17]  The defendant in Aaron refused to submit to a breath test when
he was arrested for driving while intoxicated.  Based on his
refusal, Aaron suffered administrative revocation of his driver's
license, and he was also charged with the criminal offense of
refusing the breath test.  Aaron argued that, because of certain
procedural infirmities, he had been denied due process during the
Department of Public Safety's administrative proceedings, and thus
the administrative revocation of his license had been unlawful. 
Aaron then asserted that, because he had been subjected to an
unlawful license revocation, the district court should have
dismissed the DWI prosecution.  We rejected this contention: 
                    [T]he procedural infirmity in the Department's
administrative actions would not affect the question of whether the
administrative loss of [a] driver's license constitute[s] a "punish-

ment" for double jeopardy purposes.  [The aggrieved person's] remedy
would be to seek re-opening or review of the Department's
administrative action.  
                    
          Aaron, 927 P.2d at 337 n.2.  
          Applying this reasoning to Esmailka's case, we conclude
that even if the legislature exceeded its constitutional powers when
it authorized the Department of Public Safety to administratively
revoke the driving privileges of minors who possess or consume
alcoholic beverages, Esmailka's remedy would be to seek judicial
review and invalidation of the legislature's action.  (We note that
such litigation is currently before the Alaska Supreme Court; the
case is State v. Quinn, File No. S-8003.)  The asserted unconstitu-

tionality of the legislature's action (and the asserted unlawfulness
of the administrative revocation of Esmailka's privilege to drive
motor vehicles) should not immunize Esmailka from the criminal
consequences of her illegal use of alcoholic beverages.
          For these reasons, we disavow our suggestion in Rexford
that an irrational or otherwise unconstitutional administrative
revocation of a person's driver's license will immunize that person
from prosecution for the underlying criminal conduct.  If the
license revocation is unconstitutional, the aggrieved person's
remedy is to attack the license revocation.  
          It follows that we need not resolve Esmailka's contention
that the statistical studies summarized in Rexford are flawed. 
Regardless of what the statistics show, and regardless of whether
there was a rational basis for the legislature's enactment of
AS 28.15.183-184, the criminal prosecution against Esmailka for
under-age consumption of alcohol should and can proceed.  
          The judgement of the district court is REVERSED.  This
case is remanded to the district court for further proceedings on
the criminal complaint filed against Esmailka. 

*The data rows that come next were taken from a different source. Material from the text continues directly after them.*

Simulation summary

F7FeMnNa2 [Imma, no. 74] | DFT-HSE06 | calculated band gap Eg: 2.06 eV
Cu3Li2O14Se4 [C2/c, no. 15] | DFT-r2SCAN | calculated band gap Eg: 1.55 eV
Cl8Cs3Pu2 [P-1, no. 2] | DFT-HSE06 | calculated band gap Eg: 0.56 eV
F4Ti [I4/mmm, no. 139] | DFT-HSE06 | calculated band gap Eg: 5.01 eV
C3Cr4Sc2Zn3 [C2/c, no. 15] | DFT-r2SCAN | calculated band gap Eg: 0.00 eV
Cs2MgFe(CN)6 [Fm-3m] | DFT-HSE06 | calculated band gap Eg: 5.82 eV
Li2NiO2 [Immm] | DFT-HSE06 | calculated band gap Eg: 3.78 eV
C5H6O3 [P21/c] | DFT-HSE06 | calculated band gap Eg: 5.53 eV
C6H2CaO4S [Pbcm, no. 57] | r2SCAN+rVV10 | calculated band gap Eg: 2.98 eV
AgAuZn [Cm, no. 8] | DFT-r2SCAN | calculated band gap Eg: 0.00 eV
C11H9F3N4O2 [P-1] | DFT-HSE06 | calculated band gap Eg: 2.43 eV
CaO3Sn [P2_1/c, no. 14] | DFT-HSE06 | calculated band gap Eg: 4.24 eV [expt.: CaO3Sn (orthorhombic perovskite): band gap 4.4 eV]
monoclinic double perovskite Lu2MnNiO6 | DFT-HSE06 | calculated band gap Eg: 3.15 eV [expt.: band gap 1.56 eV (UV-visible absorption)]
V2O3F [Imma] | DFT-HSE06 | calculated band gap Eg: 1.86 eV
SbO(SO4) [P-1] | DFT-HSE06 | calculated band gap Eg: 3.10 eV
BaCaCdSe3 [Cmcm, no. 63] | r2SCAN+rVV10 | calculated band gap Eg: 2.33 eV
F4In2Zn [P2_1/m, no. 11] | DFT-HSE06 | calculated band gap Eg: 1.39 eV
Cs2PuTe4Zn2 [C2/m, no. 12] | DFT-HSE06 | calculated band gap Eg: 0.00 eV
Am(NO3)(SO4)·3H2O [P2_1/m, no. 11] | r2SCAN+rVV10 | calculated band gap Eg: 0.73 eV
AlInMnSe4 [I-4, no. 82] | DFT-HSE06 | calculated band gap Eg: 2.58 eV
C3Ge3Nb2Ti4 [C2/c, no. 15] | DFT-r2SCAN | calculated band gap Eg: 0.00 eV
CmAt2 [R3m] | DFT-HSE06 | calculated band gap Eg: 0.73 eV
Lu3O7Ta [P-1, no. 2] | GW (G0W0@r2SCAN) | calculated band gap Eg: 5.74 eV
Rb3K5Cl8 [R-3m] | DFT-HSE06 | calculated band gap Eg: 6.47 eV
Zn2Ga3Al [Cmmm] | DFT-r2SCAN | calculated band gap Eg: 0.00 eV
Cl10Cs3Np2O [I4/mmm, no. 139] | DFT-HSE06 | calculated band gap Eg: 1.13 eV
Br6CrIr [C2, no. 5] | DFT-HSE06 | calculated band gap Eg: 2.34 eV
As2CdK2Yb [P-4m2, no. 115] | DFT-HSE06 | calculated band gap Eg: 1.06 eV
Sr2CePaO6 [P21/c] | DFT-HSE06 | calculated band gap Eg: 2.97 eV
NPaPbS2 [P4/nmm, no. 129] | DFT-HSE06 | calculated band gap Eg: 1.21 eV
MgCoFe2Ti3(PO4)6 [P1] | DFT-HSE06 | calculated band gap Eg: 1.55 eV
BiSeTeTl [R3m, no. 160] | DFT-HSE06 | calculated band gap Eg: 0.65 eV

Simulation summary

Crystal, Space group, Case, Method, Result
calcium titanium oxide (Ca2TiO4), #70, "neutral titanium antisite on the calcium site (TiCa), supercell of 28 atoms", SCAN+rVV10, net μ_spin per cell 2 μB; maximum spin magnetic moment on a single atom 1.507 μB
CaTi2O4-type MgAl2O4, -, "vanadium incorporated on the aluminum sublattice, substitution level 1/12", HSE06, calculated max. energy gap near E_F 3.296 eV; calculated gap between the highest occupied and lowest unoccupied levels 3.296 eV; net μ_spin per cell 2 μB; maximum spin magnetic moment on a single atom 1.587 μB
1T-CrTe2, -, "sheet, 3-layer slab", rev-vdW-DF2, net magnetic moment μ 0.8 μB/atom
beta-Ga2Se3, -, "chromium incorporated on the gallium sublattice (CrGa) (site 2 of 2), substitution level 1/12", HSE06, a 6.758 Å; lattice parameter b 11.87 Å; lattice constant c 6.686 Å; mean distance between the dopant and its 4 nearest neighbours 2.440 Å; relative variation of the volume per atom 0.730 %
KBiHf2O6 (space group Amm2), +0.75% biaxial strain in the (100) plane | DFT-PBEsol (remark: doubtful) | electron effective mass: 1.11 m_0
Pt5Ni3 (space group #35) | MEAM (force field) | frequency of the lowest Γ-point optical mode (negative values denote imaginary frequencies): 93.03 cm^-1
First-principles data

We ran vdW-DF3-opt1 on monoclinic BiSbP2Te6 (#8) and found that its volume is 29.8 Å³ per atom.
When tetragonal TaRu4Al3 (#123) is calculated with HISS, the volume is 13.6 Å³ per atom.
When trigonal ordered NbWS3.5Se0.5 (#156) is calculated with rev-vdW-DF2, the volume is 18.9 Å³ per atom.
When rhombohedral Be2Mg3Se2Te3 (#160) ((0001) plane strained biaxially by +2%) is calculated with PET-OMat-S (machine-learned potential), the volume is 27.6 Å³ per atom.
We ran DFT (r2SCAN) on RbKHgSb (P-6m2) and found that its volume is 38.9 Å³ per atom.
We ran HISS on orthorhombic CoZn (#59) (remark: doubtful: it relaxed to a cell whose proportions differ from the given one's by over 8%) and found that its volume is 13.5 Å³ per atom.
When triclinic C10H4O2S4 (#2) is calculated with HSE06+D3, the volume is 13.4 Å³ per atom. As measured, C10H4O2S4 (P-1) has a volume of 12.97 Å³/atom (173 K, diffraction).
When Mn2CuC (R-3m) is calculated with DFT (r2SCAN), the volume is 11.0 Å³ per atom.
We ran MACE-MPA-0 (machine-learned potential) on orthorhombic Y2Ni2Si (#71) and found that its volume is 18.0 Å³ per atom.
We ran DFT (PBEsol) on monoclinic Ca2YRuO6 (#12) (remark: not the ground state) and found that its volume is 12.7 Å³ per atom.
We ran DFT (PBEsol) on tetragonal Ti4CoCu8Al3 (#123) (under an applied pressure of 16 GPa) and found that its volume is 12.0 Å³ per atom.
When HfTa2N (P4/nmm) is calculated with hybrid DFT (HSE06), the volume is 15.1 Å³ per atom.
When tetragonal CaAl2Te4 (#97) is calculated with DFT (PBEsol), the volume is 30.3 Å³ per atom.
We ran DFT (PBEsol) on Y4CoCuS2 (Amm2) (+1.5% biaxial strain in the (001) plane) and found that its volume is 20.7 Å³ per atom.
When trigonal K2LiCrH6 (#164) is calculated with MACE-MPA-0 (machine-learned potential), the volume is 14.0 Å³ per atom.
When In2Al2STe3 (P3m1) is calculated with r2SCAN+D3(BJ), the volume is 31.1 Å³ per atom.
We ran PET-MAD-S 1.6 (machine-learned potential) on monoclinic Sc4ZrS (#15) (under an applied pressure of 2 GPa) and found that its volume is 22.6 Å³ per atom.
When Ca4RhAg3 (R-3m) is calculated with hybrid DFT (HSE06), the volume is 24.4 Å³ per atom.
We ran hybrid DFT (HSE06) on AlB4N5 (I-4) and found that its volume is 6.6 Å³ per atom.
When β-NbPt3 is calculated with PET-OMat-S (machine-learned potential), the volume is 16.0 Å³ per atom. Measurements on it find a volume of 15.35 Å³/atom (diffraction).
We ran MACE-MPA-0+D3(BJ) (machine-learned potential) on PbRuO3 (P21/m) (at 2 GPa) (remark: doubtful: it relaxed to a cell whose proportions differ from the given one's by over 8%) and found that its volume is 13.1 Å³ per atom.
We ran DFT (PBEsol) on tetragonal FeNi5As (#123) (under an applied pressure of 2.5 GPa) and found that its volume is 11.5 Å³ per atom.
We ran DFT (PBEsol) on hexagonal ordered Si0.5Sn0.5 (#194) and found that its volume is 21.9 Å³ per atom.
We ran EAM (force field) on tetragonal Co2PdNi4 (#107) and found that its volume is 11.6 Å³ per atom.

DFT results

Hf7C2N5 (I4/mmm), Mo substituting for Hf (site 3 of 4), 7.14% Mo by r²SCAN => N(E) within ~0.4 eV of EF 0.274 states/eV per atom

First-principles data

Tl4CePu3O12 (space group C2/m) was studied in r2SCAN+U, where its atomic volume equals 16.1 Å³ per atom.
First-principles data

A surface Ru atom (bonded to 9 Ru, and to O of the adsorbate; level with the adsorbate-free surface's top heavy atom) beside reacted HCOOH (split into CHO2 (on Ru) and H (on Ru)) on clean Ru(0001) (surface coverage 0.99 nm⁻²) was studied in PBEsol ΔSCF on r²SCAN+rVV10 geometries (remark: other products may be lower), where its Ru 3d5/2 binding energy (referenced to the Fermi level, calibrated to one measured line) equals 279.87 eV and its ΔBE(Ru 3d5/2) vs. the substrate peak equals -0.12 eV. A surface Ru atom (bonded to 6 Al and 4 Ru, and to F of the adsorbate; level with the adsorbate-free surface's top heavy atom; one of 2 alike) beside reacted SiF4 (split into F3Si (on Ru) and F (on Al and Ru)) on bare RuAl(110) (coverage 1.00 per nm²) was studied in PBEsol ΔSCF on r²SCAN+rVV10 geometries (remark: its lab check passed, but had no case like this; its calibration, in a metal, may not carry over; other products may be lower), where its Ru 3d5/2 binding energy (referenced to the Fermi level, calibrated to one measured line) equals 278.56 eV.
At the PBE level, Fe₃Si (space group Pm-3m) shows a formation energy of -0.26 eV per atom. Experiment gives Fe3Si (Fm-3m) a formation enthalpy of -94.13 kJ/mol.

DFT results

We ran rev-vdW-DF2 on monoclinic Ge4Se3Te [Pm] (+0.8% uniaxial strain along [010]) and found that its mean atomic volume is 24.8 A^3/atom.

{"formula": "Ag4AuIn", "sg": "Cmmm", "xc": "DFT-r2SCAN", "bare plasma frequency ω_pl [eV]": 7.95, "square root of the mean-square Fermi velocity [×10⁵ m/s]": 12.8, "λ × ρ_0 [×10⁻¹⁶ Ω m²]": 10.3, "lowest Drude plasma frequency [eV]": 7.45, "largest intraband plasma frequency [eV]": 8.33, "resistivity scaling figure of merit ρλ for the best axis [×10⁻¹⁶ Ω m²]": 9.36}
{"formula": "Zr2Pd2In", "sg": "P4/mbm", "xc": "DFT-r2SCAN", "electric field gradient (EFG) V_zz at zirconium nuclei [×10²¹ V/m²]": 5.99, "η of the EFG at Zr": 0.68, "unsigned quadrupole coupling constant (QCC) of Zr [MHz]": 25.5, "highest nuclear quadrupole resonance frequency of zirconium [MHz]": 7.11, "electric field gradient (EFG) V_zz at palladium nuclei [×10²¹ V/m²]": 9.17, "η of the EFG at Pd": 0.42}
{"formula": "HfTiNi2", "sg": "R-3m", "xc": "DFT-r2SCAN", "Fermi-level DOS projected onto Hf 5d orbitals (per eV per Hf atom)": 0.39, "Fermi-level DOS projected onto Ti 3d orbitals (per eV per Ti atom)": 0.77, "Fermi-level DOS projected onto Ni 3d orbitals (per eV per Ni atom)": 0.23}
{"formula": "Na2BaCaCl6", "sg": "R3", "xc": "DFT-HSE06", "theoretical E_gap [eV]": 6.73}
{"formula": "Mg4RhAg2", "sg": "R-3m", "xc": "DFT-r2SCAN", "imaginary part of the dielectric constant due to interband transitions at 0.5 eV": 73, "imaginary part of the dielectric constant due to interband transitions at 0.75 eV": 36, "imaginary part of the dielectric constant due to interband transitions at 1 eV": 26, "imaginary part of the dielectric constant due to interband transitions at 1.25 eV": 22, "imaginary part of the dielectric constant due to interband transitions at 1.5 eV": 16, "imaginary part of the dielectric constant due to interband transitions at 2 eV": 16}
{"formula": "TiSnBi", "sg": "Fddd", "xc": "DFT-r2SCAN", "total DOS at the Fermi energy calculated with SOC [per eV per atom]": 0.50}
{"formula": "Ba2Rh5B4", "sg": "Fmmm", "xc": "DFT-r2SCAN", "mean ε2 over 800–2500 nm (interband only, no Drude term)": 26}
{"formula": "Pt5As", "sg": "C2/m", "xc": "DFT-r2SCAN", "imaginary part of the dielectric constant due to interband transitions at 3 eV": 14, "imaginary part of the dielectric constant due to interband transitions at 5 eV": 8.0}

Calculated properties

Q: What does GGA-PBEsol give for TiAg₃ [I4/mmm]?
A: The formation energy per atom is 0.1 eV atom⁻¹.

Task: estimate the MACE-MPA-0 (machine-learned potential) result for CaPt₅ [P6/mmm].
Answer: formation energy per atom -0.5 eV atom⁻¹

Q: What does GGA-PBEsol give for Mg₂PI [R-3m]?
A: The formation energy per atom is -0.8 eV atom⁻¹.

Q: What does GGA-PBEsol give for Hf₃TiN₄ [P4/mmm]?
A: The formation energy per atom is -1.9 eV atom⁻¹.

Q: What does GGA-PBEsol give for InAl₃P₂As₂ [P-4m2]?
A: The formation energy per atom is -0.4 eV atom⁻¹.

Q: What does GGA-PBE give for IrCuAl₂ [P4/mmm]?
A: The formation energy per atom is -0.6 eV atom⁻¹.

Q: What does MS2 give for rhombohedral yttrium oxide fluoride [R-3m] (remark: doubtful: it includes the strain energy of another functional's geometry)?
A: The formation energy per atom is -4.0 eV atom⁻¹.
Experiment gives it a formation enthalpy of -1235 kJ/mol (powder, 298 K, oxide melt drop solution calorimetry).

Task: estimate the r²SCAN result for Hf₂TaC₂N [P3m1].
Answer: formation energy per atom -1.2 eV atom⁻¹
Simulation summary

compound	symmetry	method	field gradient Vzz (N) [×10²¹ V/m²]	field gradient's asymmetry (N)	quadrupole coupling size (N) [MHz]	highest NQR line (N) [MHz]	field gradient Vzz (Zn) [×10²¹ V/m²]	field gradient's asymmetry (Zn)
C36H36N2O3Zn	C2	r2SCAN+rVV10	4.67	0.45	2.31	1.99	-8.84	0.09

Calculated properties

compound; space group; case; theory; remark; result
TaW6; Fmmm; -; DFT-PBEsol; without LO-TO splitting; highest-frequency Γ mode without LO–TO splitting 218 cm-1
In6PN5(10-10) surface; P31m; slab thickness = 5.5 Å; DFT-HSE06; -; calculated direct band gap 1.526 eV
NbC; I4/mmm; N substituting for C, under +1.6% of biaxial strain in the (001) plane, 1 in 16; DFT-PBEsol; -; "cell length a 3.196 Å; lattice parameter c 4.424 Å; ⟨d⟩ from the doped site to its 6 NNs 2.305 Å; relative change in mean atomic volume -0.008 %"
chromium(III) tantalate (CrTaO4); Cmmm; -; DFT-PBE; -; "density of states N(E) averaged over approximately EF ± 0.2 eV 0.061 states/eV per atom; spin polarization around the Fermi energy 99.69 %; maximum local spin moment 3.009 μB"
ordered Ge0.25Si0.75; R-3; v_Ge[0], supercell of 32 atoms; DFT-PBE; -; "mean outward displacement of first-shell atoms from the defect site -0.402 Å; maximum change in position of a host atom 1.197 Å"
Cs4Sn3PbF12; Im-3m; -; DFT-PBEsol; -; hole effective mass mh* harmonically averaged over directions 0.226 m0
PbCdSSe; R3m; -; DFT-PBE; without LO-TO splitting; highest-frequency Γ mode without LO–TO splitting 192 cm-1
ordered AgTa0.5Nb0.5O3(11-20) surface; R-3; slab thickness = 8.2 Å; DFT-PBEsol; -; surface energy σ 1.01 J/m^2
Ti2N2O(010) surface; Cmc2_1; slab thickness = 12.1 Å; DFT-PBE; -; CBM depth below vacuum 2.76 eV
defect chalcopyrite cadmium selenogallate; -; v_Cd[0], biaxial ε∥ = +3% on (001), 35 atoms/cell; DFT (LDA); -; "total magnetic moment per cell 0.029 μB; maximum local spin moment 0.005 μB"
SrNbRu2Si2; P4mm; Zr_Nb, substitution level 1/4; DFT-PBE; -; density of states N(E) averaged over approximately EF ± 0.4 eV 0.762 states/eV per atom
Ti3CN2(10-10) surface; P-3m1; slab thickness = 5.2 Å; DFT-PBEsol; -; density of states N(E) averaged over approximately EF ± 0.2 eV 0.508 states/eV per atom
Mg3Zn2O5; I4/mmm; -; r2SCAN+D3(BJ)-ATM; -; volume 9.4 Å3/atom
rutile-type iridium(IV) oxide(001) surface; -; slab thickness = 4.8 Å; DFT-PBE; -; "nearest-neighbor distance averaged over all atoms 1.913 Å; z_max − z_min of the slab's atomic positions 3.106 Å; minimum interatomic distance 1.885 Å"
L12 Fe3Ga(111) surface; -; slab thickness = 4.2 Å; r2SCAN+rVV10; -; net magnetic moment μ 1.98 μB/atom
β-gallium monosulfide; P6_3/mmc; 2D form, 3-layer-thick film; PBE+D3(BJ); -; CBM depth below vacuum 3.91 eV
ZrTa4C5; C2/m; v_C[0] (next to 5 Ta and 1 Zr), supercell of 30 atoms; DFT-r2SCAN; -; density of states N(E) averaged over approximately EF ± 0.4 eV 0.296 states/eV per atom
ordered GaTe0.5Se0.5; P6_3mc; 2D form, 2-layer-thick film; PET-MAD-S 1.6+D3(BJ) (machine-learned potential); -; cleavage energy Ecl 0.31 J/m^2
ReMoO6; P4mm; Ta_Mo, substitution level 1/4; DFT-PBEsol; doubtful: it includes the strain energy of another functional's geometry; energy of substitution -2.03 eV
HfWO5; Pmma; Hf_W[0], relative to the pure elements, supercell of 28 atoms; DFT-PBEsol; doubtful; formation energy E_f -0.43 eV
Al4Ga2As3I3; Cm; -; rVV10; doubtful: the cell and its end members may not have kept one structure; energy of mixing ΔE_mix (reference states: Ga2AsI and Al2AsI, both in space group Cm) 17.04 meV per atom
Ba2Sr4PbSnO2; P-4m2; -; SevenNet-0+D3(BJ) (machine-learned potential); -; "vt (polycrystal) 1.923 km/s; ΘD (elastic) 207.7 K"
GeSi3C3Sn; P3m1; neutral C vacancy (next to 3 Si and 1 Sn), 32-atom cell, from the pure elements; DFT-r2SCAN; doubtful: it includes the strain energy of another functional's geometry; formation energy E_f 1.66 eV
zinc germanium dinitride (ZnGeN2); P2_1/c; (010) face, slab thickness = 9.6 Å; RPBE; doubtful: it includes the strain energy of another functional's geometry; surface energy σ 1.23 J/m^2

Simulation summary

1. KScO2 in #194: HSE12 calculated Eg (direct) 6.578 eV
Simulation summary

Task: estimate the r2SCAN+D4 result for NbTeCl (C2/m).
Answer: shear modulus G 20 GPa and Young's modulus E 49 GPa

Task: estimate the r2SCAN+rVV10 result for Ca4PdO5 (I4/m).
Answer: shear modulus G 76 GPa and Young's modulus E 190 GPa

Q: What does r2SCAN+rVV10 give for ThSi (No. 63)?
A: The shear modulus G is 52 GPa and the Young's modulus E is 132 GPa.

Q: What does r²SCAN give for MnTiN2 (No. 164)?
A: The shear modulus G is 109 GPa and the Young's modulus E is 281 GPa.

Task: estimate the r²SCAN result for AgCu2TaSe4 (No. 111).
Answer: shear modulus G 18 GPa and Young's modulus E 45 GPa

Task: estimate the r²SCAN result for NiRuP (No. 189).
Answer: shear modulus G 52 GPa and Young's modulus E 147 GPa

Task: estimate the r2SCAN+U+rVV10 result for alpha-CuV2O6.
Answer: shear modulus G 51 GPa and Young's modulus E 129 GPa

Q: What does r²SCAN give for NaLiSc2Hf4S12 (C2/m)?
A: The shear modulus G is 23 GPa and the Young's modulus E is 56 GPa.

                            FOOTNOTES


Footnote 1:

     AS 4.16.050. 


Footnote 2:

     AS 28.15.183-184. 


Footnote 3:

     United States Constitution, Fifth and Fourteenth Amendments;
Alaska Constitution, Article I, Section 9. 


Footnote 4:

     490 U.S. 435, 109 S.Ct. 1892, 104 L.Ed.2d 487 (1989).


Footnote 5:

     490 U.S. at 448-49, 109 S.Ct. at 1901-02. 


Footnote 6:

     900 P.2d 744 (Alaska App. 1995). 


Footnote 7:

     900 P.2d at 757. 


Footnote 8:

     941 P.2d 906 (Alaska App. 1997). 



Footnote 9:

     Rexford, 941 P.2d at 907. 


Footnote 10:

     Id.


Footnote 11:

     Id.


Footnote 12:

     ___ U.S. ___, 118 S.Ct. 488 (1997). 


Footnote 13:

     118 S.Ct. at 494.


Footnote 14:

     Id.


Footnote 15:

     448 U.S. 242, 248-49; 100 S.Ct. 2636, 2641-42; 65 L.Ed.2d 742
(1980). 


Footnote 16:

     See Hudson, 118 S.Ct. at 495-96.


Footnote 17:

     927 P.2d 335, 337 n.2 (Alaska App. 1996).